Problem to work on: According to the drum sander text below, where did the builder find the three bolt flange bearings?

(click photo to enlarge)

This is my shop built 22 inch tilting table drum sander.

In preparing to build my version of the drum sander (sometimes called a thickness sander), I looked at commercial versions and several shop-built versions on the Internet. Most shop built models used variations of the basic plans published in "Power Tools and Accessories", a good, solid machine, but I had several requirements that I wanted to incorporate that made this option unacceptable, so I went at it on my own.

First, I found that most of the shop-built sanders used a single screw mechanism to raise and lower the table, i.e. a threaded rod or bolt located at the front of the table that, when turned, raised the table at a single point. This (to me) seemed to be a bit unstable unless you used some sort of locking mechanism on the sides to hold them tight. Without side locks, no matter how well the table is secured at the far end, you still had the potential for wobble or misalignment on the sides. I wanted a single solution to lift the table securely across its entire width, without the need for any sort of stabilization. I came up with a hinged sled mechanism that fills the bill nicely, and is ultra stable.

I also did not like the vertical stand...all of my shop tools have canted legs, titled at around 15 to 17 degrees, which makes them very stable and less prone to tipping. So, I wanted a stand that had these canted legs.

I did not particularly like the pillow block bearing sitting up on top of the stand of many of the shop built units I saw. Again, (yes, I am a stability freak!) it just looked like it would/could weaken over time and allow wobble or misalignment to creep in. So, I used three bolt flange bearings I found at an Internet surplus center (all of my sources are included below). These bearings bolt right to the sides so there is lots of stability.

Finally, I have never liked the "hanging motor" type of tensioner. I like everything nice and tight. So I bolted my motor flat to the stand and used a v-belt that was the correct size for the pulleys. Tightening the motor to the table pulled the belt exactly tight enough without putting much stress on the bearings.

Information:
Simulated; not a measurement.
{"formula": "Sb2Se3", "space_group": "Pnma", "property": "sound speeds, the Debye temperature, and rough estimates of the thermal conductivity", "method": {"name": "Christoffel's equation for sound, starting from the crystal as relaxed in r²SCAN+D4", "program": "dft", "run_in": "r²SCAN+D4", "by_quantity": ["Debye temperature, longitudinal speed of sound, transverse speed of sound: r²SCAN+D4, from the elastic constants"], "in_general": "The elastic constants, from strained cells in the ground state's own method, give the speeds and the Debye temperature. Cahill's model gives the conductivity of a glass, and Slack's formula a rough one for the crystal, with no scattering calculated and the anharmonicity guessed from Poisson's ratio. In our test on 51 measured crystals, with r²SCAN's elastic constants, Slack's was typically off by a factor of 2.6, either way. The ground state's own program gives the stresses. Our own scripts fit the elastic constants to them, and apply the published formulas."}, "notes": ["Its strongest bonds join up in one direction at most, so the forces between its chains, molecules, ions or lone atoms set most of its speeds. Vibrations, which are left out, would soften those forces."], "values": {"longitudinal_sound_speed_of_a_polycrystal_in_km/s": 2.71, "shear_sound_speed_of_a_polycrystal_in_km/s": 1.52, "Debye_mean_of_the_sound_speeds_in_km/s": 1.62, "highest_sound_speed_in_any_direction_in_km/s": 3.79, "lowest_sound_speed_in_any_direction_in_km/s": 0.95, "acoustic_impedance_of_a_polycrystal_in_MRayl": 15.4, "Debye_temperature_from_the_elastic_constants_in_K": 159, "least_lattice_thermal_conductivity_at_300_K_by_Cahill's_model_in_W/(m_K)": 0.34, "lattice_thermal_conductivity_at_300_K_by_Slack's_formula_in_W/(m_K)": 0.6}, "structure": {"cell": {"a": 12.098, "b": 3.989, "c": 11.634}, "sites": [["Sb", "4c", 0.0322, 0.25, 0.1709], ["Sb", "4c", 0.3565, 0.25, 0.962], ["Se", "4c", 0.0524, 0.25, 0.6282], ["Se", "4c", 0.2094, 0.25, 0.3071], ["Se", "4c", 0.372, 0.25, 0.5541]], "relaxed_in": "r²SCAN+D4", "starting_structure": "a measured one from the Crystallography Open Database"}, "notes_on_the_results": {"notes": ["Sound, from the elastic constants by the DFT code's r²SCAN+D4: in a polycrystal 2.71 km/s lengthwise and 1.52 in shear, from a bulk modulus of 24.4 GPa, a shear modulus of 13.1 GPa and a density of 5.68 g/cm³. Its acoustic impedance is 15.4 MRayl.", "The three waves' speeds in km/s are 2.17, 1.62 and 0.95 along a; 3.79, 2.05 and 0.95 along b; 2.62, 2.05 and 1.62 along c. Over all directions they range from 0.95 to 3.79.", "Debye temperature: 159 K, from a mean speed of 1.62 km/s, which is over the single crystal's directions and weights the slowest waves most.", "Cahill's model gives 0.34 W/(m K) at 300 K for the conductivity that its lattice would have as a glass, which is roughly the least that it could have.", "Slack's formula gives 0.64 W/(m K) at 300 K, for 20 atoms in the primitive cell and a Grüneisen parameter of 1.62, which is only guessed from Poisson's ratio, 0.27. No scattering of phonons was calculated.", "A scan of these strained cells with the program dftd4 found no sharp step in D4."]}, "run_times": {"this_calculation": ["r²SCAN+D4 relaxation in a fixed cell for the elastic constants, 7 runs (20 atoms, 32 k-points): from 52 s (6 steps) to 3.5 min (7 steps) on 16 vCPUs, summing to 11 min.", "dftd4, D4 dispersion coefficients under strain (20 atoms): 2 s on 4 vCPUs (AMD EPYC).", "Together these used 3.0 vCPU-hours."]}}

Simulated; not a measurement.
{"formula": "Ca2CrO4", "space_group": "Pna2_1", "property": "magnetic ground state among collinear orders", "method": {"name": "r²SCAN+U (U = 1 eV on Cr)", "program": "dft", "known_error": "On oxides and halides with a U in our tests, it told rightly whether a magnet has a net moment or is an antiferromagnet in 158 of 184, missed measured ordered moments by 0.3 μB on average, and gave an order to 10 of 11 that really have none. Its competing phases and elements may have used any of our builds. Put on one zero, their energies agreed within 0.13 meV per atom in nine of ten, but about one magnetic run in fifty ended in another state."}, "notes": ["The moments are spins alone, and a site's is that within a sphere whose radius is about 0.4 of its atom's shortest bond.", "A label such as O4 counts that element's sites, in the structure's order.", "In our tests on oxides, the gap in r²SCAN with a U missed measured ones by 0.5 eV on average, and was about as often too wide as too narrow."], "caution": "Some of these results are doubtful; see the notes after them.", "values": {"magnetic_order": "antiferromagnetic", "kind_of_order_is_decided_in_this_method": true, "net_moment_μB_per_formula_unit": 0.0, "site_moments_μB": {"Cr": [1.54, -1.54], "O4": [0.03, -0.03]}, "list_of_orders": [{"order": "the ground state's order (spins opposed in all of the Cr–Cr pairs at 4.01 Å and half at 4.70 Å)", "energy_meV_per_magnetic_atom": -3.1}, {"order": "spins opposed in half of the Cr–Cr pairs at 4.01 Å and half at 4.70 Å", "energy_meV_per_magnetic_atom": -1.5}, {"order": "spins opposed in all of the Cr–Cr pairs at 4.01 Å and none at 4.70 Å", "energy_meV_per_magnetic_atom": -1.3}, {"order": "spins opposed in half of the Cr–Cr pairs at 4.01 Å and all at 4.70 Å", "energy_meV_per_magnetic_atom": -1.1}, {"order": "parallel spins", "energy_meV_per_magnetic_atom": 0}]}, "structure": {"cell": {"a": 6.842, "b": 9.593, "c": 5.467}, "sites": [["Ca", "4a", 0.0097, 0.2085, -0.0132], ["Ca", "4a", 0.164, 0.5601, 0], ["Cr", "4a", 0.1811, 0.9179, -0.0015], ["O", "4a", 0.0327, 0.0201, 0.6599], ["O", "4a", 0.1424, 0.5494, 0.4489], ["O", "4a", 0.2071, 0.7695, 0.8076], ["O", "4a", 0.2161, 0.3442, 0.7754]], "relaxed_in": "r²SCAN+U (U = 1 eV on Cr)", "starting_structure": "a guess, made by putting other elements into another crystal's structure, and relaxing or resizing it with learned potentials"}, "ground_state": {"method": "r²SCAN+U", "program": "dft", "energy_above_hull_meV_per_atom": 42}, "notes_on_the_results": {"notes": ["By their coarse meshes of k-points, the list's energies can be several meV off.", "Spins are opposed in all of the Cr–Cr pairs at 4.01 Å and in half at 4.70 Å. The pairs that O bridges at over 140° are Cr–O–Cr at 4.01 Å (152°), all opposed.", "This is the lowest state found from 13 collinear starts. The list's distances and energies, per Cr, are from rougher runs with fewer k-points, on the structure relaxed from parallel spins. With the full k-points, and relaxed only where that promised a gain, this state lies 3.1 meV per Cr below parallel spins. Relaxing this order promised next to no gain, so its structure is the one to which the parallel start relaxed. The list leaves out further states, from −0.9 up.", "The electrons with a U may settle in several states, and this is the lowest that a search found in this cell."]}}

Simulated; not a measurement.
{"formula": "Tl2Ba2CaCu2O8", "space_group": "I4/mmm", "property": "sound speeds, the Debye temperature, and rough estimates of the thermal conductivity", "method": {"name": "Christoffel's equation for sound, starting from the crystal as relaxed in AM05", "program": "VASP 6.6.1", "run_in": "AM05", "by_quantity": ["Debye temperature, longitudinal speed of sound, transverse speed of sound: AM05, from the elastic constants"], "in_general": "The elastic constants, from strained cells in the ground state's own method, give the speeds and the Debye temperature. Cahill's model gives the conductivity of a glass, and Slack's formula a rough one for the crystal, with no scattering calculated and the anharmonicity guessed from Poisson's ratio. In our test on 51 measured crystals, with r²SCAN's elastic constants, Slack's was typically off by a factor of 2.6, either way. The ground state's own program gives the stresses. Our own scripts fit the elastic constants to them, and apply the published formulas."}, "caution": "Some of these results are doubtful; see the notes after them.", "structure": {"cell": {"a": 3.832, "c": 29.932}, "sites": [["Tl", "4e", 0, 0, 0.288], ["Ba", "4e", 0, 0, 0.1163], ["Ca", "2a", 0, 0, 0], ["Cu", "4e", 0, 0, 0.45], ["O", "4e", 0, 0, 0.2196], ["O", "4e", 0, 0, 0.3547], ["O", "8g", 0, 0.5, 0.052]], "relaxed_in": "AM05", "starting_structure": "a calculated one from the Materials Project"}, "values": {"longitudinal_sound_speed_of_a_polycrystal_in_km/s": 4.45, "shear_sound_speed_of_a_polycrystal_in_km/s": 2.48, "Debye_mean_of_the_sound_speeds_in_km/s": 2.74, "highest_sound_speed_in_any_direction_in_km/s": 4.81, "lowest_sound_speed_in_any_direction_in_km/s": 2.22, "acoustic_impedance_of_a_polycrystal_in_MRayl": 32.9, "Debye_temperature_from_the_elastic_constants_in_K": 334, "least_lattice_thermal_conductivity_at_300_K_by_Cahill's_model_in_W/(m_K)": 0.8, "lattice_thermal_conductivity_at_300_K_by_Slack's_formula_in_W/(m_K)": null}, "notes_on_the_results": {"notes": ["Sound, from the elastic constants by VASP's AM05: in a polycrystal 4.45 km/s lengthwise and 2.48 in shear, from a bulk modulus of 85.8 GPa, a shear modulus of 45.3 GPa and a density of 7.39 g/cm³. Its acoustic impedance is 32.9 MRayl.", "The three waves' speeds in km/s are 4.72, 2.79 and 2.22 along a; 4.20, 2.22 and 2.22 along c. Over all directions they range from 2.22 to 4.81.", "Debye temperature: 334 K, from a mean speed of 2.74 km/s, which is over the single crystal's directions and weights the slowest waves most.", "Cahill's model gives 0.80 W/(m K) at 300 K for the conductivity that its lattice would have as a glass, which is roughly the least that it could have.", "In AM05 it is a metal, whose electrons carry and scatter heat, so Slack's estimate is left out.", "A strain moves atoms by up to 0.10 Å, so a constant may depend on the strain's size."]}, "run_times": {"this_calculation": ["The learned potential PET-OMat, finite-difference Hessian to precondition DFT's relaxation, 5 runs (15 atoms): 9 to 13 s each on 4 vCPUs, summing to 56 s.", "VASP, AM05 relaxation in a fixed cell for the elastic constants, 5 runs (15 atoms, 15×15×15 k-mesh): from 28 min (3 steps) to 3.6 h (5 steps) on 32 vCPUs, summing to 9.9 h.", "VASP, AM05 single point for the elastic constants (15 atoms, 15×15×15 k-mesh): 14 min on 32 vCPUs (AMD EPYC).", "Together these used 323 vCPU-hours."]}}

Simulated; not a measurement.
{"formula": "SrTb2O4", "space_group": "Pnma", "property": "effective masses", "method": {"name": "r²SCAN without spin–orbit coupling or phonons, as the bare bands' conductivity masses, averaged over each edge's carriers at 300 K", "program": "Our DFT code and BoltzTraP2 26.3.1"}, "notes": ["A carrier's mass is the harmonic mean over directions.", "The distance to the next band is the least at one k-point, among the states within 0.1 eV of the edge.", "Real 4f levels, which are left out, can lie within the gap, and then take the place of a band edge.", "The remaining notes are on the crystal's structure and ground state.", "Tb is calculated as trivalent, with its 4f electrons held in the core, so their moment and levels are left out. Its PAW file is pslibrary's, regenerated with an added f projector that was set by agreement with VASP.", "Tb's filled 4f level can really lie above the anions' bands, and narrow the gap greatly.", "The gap in r²SCAN is usually too narrow, unless a real 4f level lies inside it."], "caution": "Some of these results are doubtful; see the notes after them.", "values": {"electron_mass_mₑ": 0.8, "electron_masses_by_direction_mₑ": {"along b": 0.57, "along c": 0.82, "along a": 1.3}, "electron_density_of_states_mass_mₑ": 0.83, "effective_density_of_conduction_states_at_300_K_per_cm3": 1.9e+19, "conduction_bottom_at": "Γ", "distance_to_the_next_conduction_band_eV": 0.36, "hole_mass_mₑ": 3.2, "hole_masses_by_direction_mₑ": {"along c": 2.9, "along a": 3.1, "along b": 3.9}, "hole_density_of_states_mass_mₑ": 3.1, "effective_density_of_valence_states_at_300_K_per_cm3": 1.3e+20, "valence_top_at": "Γ", "distance_to_the_next_valence_band_eV": 0.0}, "structure": {"cell": {"a": 10.082, "b": 3.433, "c": 11.969}, "sites": [["Sr", "4c", 0.2486, 0.25, 0.1494], ["Tb", "4c", 0.0799, 0.25, 0.3885], ["Tb", "4c", 0.0756, 0.25, 0.8885], ["O", "4c", 0.0734, 0.25, 0.5784], ["O", "4c", 0.287, 0.25, 0.8229], ["O", "4c", 0.3722, 0.25, 0.5191], ["O", "4c", 0.4878, 0.25, 0.2837]], "relaxed_in": "r²SCAN", "starting_structure": "a measured one from the Crystallography Open Database"}, "ground_state": {"method": "r²SCAN", "program": "our DFT code", "energy_above_hull_meV_per_atom": 0, "magnetic_order_without_4f_moments": "none"}, "notes_on_the_results": {"on_the_method": {"known_error": "We have no test on bands as narrow as its holes', whose masses depend strongly on the functional, and whose real carriers often hop as small polarons."}}, "run_times": {"this_property": ["Our DFT code, r²SCAN single point with band energies, 6 runs (28 atoms, 24 k-points): from 13 s (bands at 36 k-points) to 64 s (bands at 320 k-points) on 16 vCPUs (AMD EPYC), summing to 3.4 min.", "BoltzTraP2, band interpolation and Boltzmann transport (28 atoms, 10 bands, 411 irreducible k-points): 12 s on 4 vCPUs (AMD EPYC).", "Together these used 55 vCPU-minutes."]}}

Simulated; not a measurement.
{"formula": "AgFeZr2F11", "space_group": "C2/m", "property": "magnetic ground state among collinear orders", "method": {"name": "r²SCAN+U (U = 2.5 eV on Fe)", "program": "dft", "known_error": "On oxides and halides with a U in our tests, it told rightly whether a magnet has a net moment or is an antiferromagnet in 158 of 184, missed measured ordered moments by 0.3 μB on average, and gave an order to 10 of 11 that really have none. Its competing phases and elements may have used any of our builds. Put on one zero, their energies agreed within 0.13 meV per atom in nine of ten, but about one magnetic run in fifty ended in another state."}, "notes": ["The moments are spins alone, and a site's is that within a sphere whose radius is about 0.4 of its atom's shortest bond.", "In our tests on five chlorides and bromides, the gap in r²SCAN with a U was up to 1.5 eV too narrow. We have tested no fluoride, whose gap may be several eV too narrow."], "caution": "Some of these results are doubtful; see the notes after them.", "structure": {"cell": {"a": 9.323, "b": 6.909, "c": 7.809, "beta": 116.65}, "sites": [["Ag", "2a", 0, 0, 0], ["Fe", "2c", 0, 0, 0.5], ["Zr", "4i", 0.4864, 0, 0.7592], ["F", "2d", 0, 0.5, 0.5], ["F", "4g", 0, 0.3346, 0], ["F", "4i", 0.2418, 0, 0.6544], ["F", "4i", 0.28, 0, 0.1086], ["F", "8j", 0.027, 0.2137, 0.3184]], "relaxed_in": "r²SCAN+U (U = 2.5 eV on Fe)", "starting_structure": "a calculated one from the Open Quantum Materials Database"}, "values": {"magnetic_order": "antiferromagnetic", "kind_of_order_is_decided_in_this_method": false, "net_moment_μB_per_formula_unit": 0.0, "site_moments_μB": {"Fe": [3.48, -3.48]}, "list_of_orders": [{"order": "the ground state's order (spins opposed in half of the Fe–Fe pairs at 5.80 Å and all at 7.81 Å)", "energy_meV_per_magnetic_atom": -0.3}, {"order": "spins opposed in half of the Fe–Fe pairs at 5.80 Å and none at 7.81 Å", "energy_meV_per_magnetic_atom": -0.3}, {"order": "spins opposed in all of the Fe–Fe pairs at 5.80 Å and all at 7.81 Å", "energy_meV_per_magnetic_atom": -0.1}, {"order": "spins opposed in all of the Fe–Fe pairs at 5.80 Å and none at 7.81 Å", "energy_meV_per_magnetic_atom": -0.1}, {"order": "parallel spins", "energy_meV_per_magnetic_atom": 0}]}, "ground_state": {"method": "r²SCAN+U", "program": "dft", "energy_above_hull_meV_per_atom": 43}, "notes_on_the_results": {"notes": ["By their coarse meshes of k-points, the list's energies can be several meV off.", "The lowest orders that were compared lie within 1 meV per magnetic atom of each other, so in this method the crystal would order only below about 10 K, if at all, unless other pairs of spins couple more strongly.", "The crystal's relaxation moved far from the starting structure.", "The magnetic order is undecided, since the lowest states are too close to rank with confidence. One of them has a net moment of 4.0 μB per formula unit, and the values are for another. Spins are opposed in half of the Fe–Fe pairs at 5.80 Å and in all at 6.91 Å. The spins form alternating (1 1 −1) layers, 5.0 Å apart.", "This is the lowest state found from seven collinear starts. The list's distances and energies, per Fe, are from rougher runs with fewer k-points, on the structure relaxed from parallel spins. With the full k-points, and relaxed only where that promised a gain, this state lies 0.3 meV per Fe below parallel spins. Relaxing this order promised next to no gain, so its structure is the one to which the parallel start relaxed. The gap depends on the order: in r²SCAN+U and on the same k-points, another state, with a net moment of 4.0 μB per formula unit, has a gap that is 0.06 eV narrower. The list leaves out further states, from 0.0 up.", "The electrons with a U may settle in several states, and this is the lowest that a search found in this cell."]}}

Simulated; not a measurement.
{"formula": "MnCoAs2", "space_group": "Pnnm", "property": "electric field gradients and quadrupole couplings", "method": {"name": "r²SCAN", "program": "dft", "known_error": "In our tests on 74 crystals, none a known magnet or with a U, 83 quadrupole couplings lay typically 10% from the measured ones, but small ones can be far off, and in four salts with nearly degenerate d orbitals Fe's Mössbauer splittings were mostly 1.6 to 3 times too large."}, "notes": ["The gradients are for atoms at rest. Vzz is the tensor's principal value of largest size. A coupling is the size of eQVzz/h, for the isotope's tabulated quadrupole moment Q (Stone, IAEA, INDC(NDS)-0833, 2021).", "The gradients are those of the magnetic state, whose order, uneven filling of the orbitals or slight distortion can give a site a gradient or an asymmetry that the structure's symmetry forbids. Where it makes a site's atoms differ, the largest is given. An NQR line leaves out the hyperfine field of that order, which would split it.", "The remaining notes are on the crystal's structure and ground state.", "The crystal's relaxation began in space group Pmn2_1 with 8 atoms in the primitive cell, and ended within 0.03 Å of the higher symmetry of space group Pnnm.", "r²SCAN puts the magnetic metals Cr, Fe and Co too low in energy beside many of their compounds, so one that has been made can seem unstable, most of all where that element is among its competing phases.", "r²SCAN can give a metal moments that are too large, or that the real one lacks, and can choose the wrong order."], "caution": "Some of these results are doubtful; see the notes after them.", "structure": {"cell": {"a": 5.23, "b": 6.378, "c": 3.723}, "sites": [["Mn", "2a", 0, 0, 0], ["Co", "2d", 0, 0.5, 0.5], ["As", "4g", 0.2348, 0.3387, 0]], "relaxed_in": "r²SCAN", "starting_structure": "a calculated one from the Open Quantum Materials Database"}, "values": {"sites": {"Mn": {"Vzz_1e21_V_per_m2": -3.61, "asymmetry": 0.17, "isotope": "55Mn", "quadrupole_coupling_size_MHz": 28.8, "highest_NQR_line_MHz": 8.59}, "Co": {"Vzz_1e21_V_per_m2": 2.31, "asymmetry": 0.41, "isotope": "59Co", "quadrupole_coupling_size_MHz": 23.5, "highest_NQR_line_MHz": 4.94}, "As": {"Vzz_1e21_V_per_m2": 5.91, "asymmetry": 0.01, "Vzz_axis": "at 50° to its shortest bond (to Co)", "isotope": "75As", "quadrupole_coupling_size_MHz": 44.4, "highest_NQR_line_MHz": 22.2}}}, "ground_state": {"method": "r²SCAN", "program": "dft", "energy_above_hull_meV_per_atom": 60, "magnetic_order": "ferromagnetic"}, "notes_on_the_results": {"notes": ["Among the atoms of As, Vzz lies along 2 different directions.", "By Löwdin's projections, As's p orbital along the axis of Vzz holds 1.23 electrons, and the two across it 1.30 each on average. These counts move charge from anions to cations, so they compare only between sites with like neighbours, and to about 0.03 electron. In our tests an imbalance of under 0.2 electron followed the gradient poorly.", "At Mn and Co, a coarser mesh of k-points may change the gradient by up to a quarter, or by 0.04 × 10²¹ V/m² where it is small."]}, "run_times": {"this_property": ["r²SCAN single point with electric field gradients, 2 runs (8 atoms, spin-polarised): 78 s (1,512 k-points) and 2.5 min (2,970 k-points) on 16 vCPUs (Intel Xeon).", "r²SCAN single point (8 atoms, 700 k-points, spin-polarised): 50 s on 16 vCPUs (Intel Xeon).", "Together these used 73 vCPU-minutes."]}}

Your response: At an Internet surplus center.